#### WORK INSTRUCTION:
In the combat account, why does the narrator use Animate Objects against the Troll in Round 2?

(PROVIDED TEXT Opens)

Cleric move a bit and casted a Lvl 5 SG that hit everything. It covered both entrances and it got the Bug too. All the cannibals died, bug and troll took some damage. Fighter went after the bug, getting just in range to attack with his Glaive.

Round 2:
Since Bug had taken enough damage to have good chances to die from SG, I decided to go after the Troll. Rogue did a BB, but I wasn't sure what was the best course of action with the Sorcerer. I did some quick calculations and I had good chances to kill it. I decided to go full out on it with Animate Objects (not necessarily the highest possible damage, but I wanted something persistent for the next rounds. Cleric did an upcasted lvl 4 SW and a Toll the Dead, Fighter attacked with GWM (without Fighting Spirit). Thankfully it died with an overkill of 5, otherwise I would be forced to take an AoO with the Fighter, so it can die to BB.

(PROVIDED TEXT Closes)
(DATA SECTION Opens)

Simulation summary

Within DFT (PBEsol), the (001) surface plane of Bi4Ti in C2/c, no. 15 (4.5 Å film) is found to have a specific surface energy of 0.56 J/m^2.
The (110) surface of ScNi2Zn in P4/mmm (11.0 Å film) was studied in DFT (r2SCAN), where its specific surface energy equals 1.35 J/m^2.
The (100) surface plane of Al2Au3 in Pnma, no. 62 (6.0 Å film) was studied in r2SCAN+D4, where its specific surface energy equals 1.25 J/m^2.
The (100) surface of In2Se5 in I4/m (10.9 Å film) was studied in MS0 (remark: doubtful: it includes the strain energy of another functional's geometry), where its specific surface energy equals 0.16 J/m^2.
The (110) surface plane of IrRhW2 in P4/mmm, no. 123 (7.7 Å film) was studied in SG4 (remark: doubtful: it includes the strain energy of another functional's geometry), where its specific surface energy equals 3.74 J/m^2.
The (001) surface plane of FeMn2 in C2/c, no. 15 (5.9 Å film) was studied in MEAM (force field), where its specific surface energy equals 1.55 J/m^2.
Within hybrid DFT (HSE06), the (101) surface plane of AgCa5Pd4 in P4/mmm, no. 123 (10.3 Å film) (remark: doubtful: it includes the strain energy of another functional's geometry) is found to have a specific surface energy of 1.09 J/m^2.
The (10-10) surface plane of Ag2In3La3Rh in P-62m, no. 189 (19.5 Å film) was studied in PET-OMAD-S (machine-learned potential), where its specific surface energy equals 0.80 J/m^2.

(DATA SECTION Closes)

#### RESPONSE TO THIS EXERCISE:
The narrator wanted something persistent for the next rounds, even though Animate Objects was not necessarily the highest possible damage.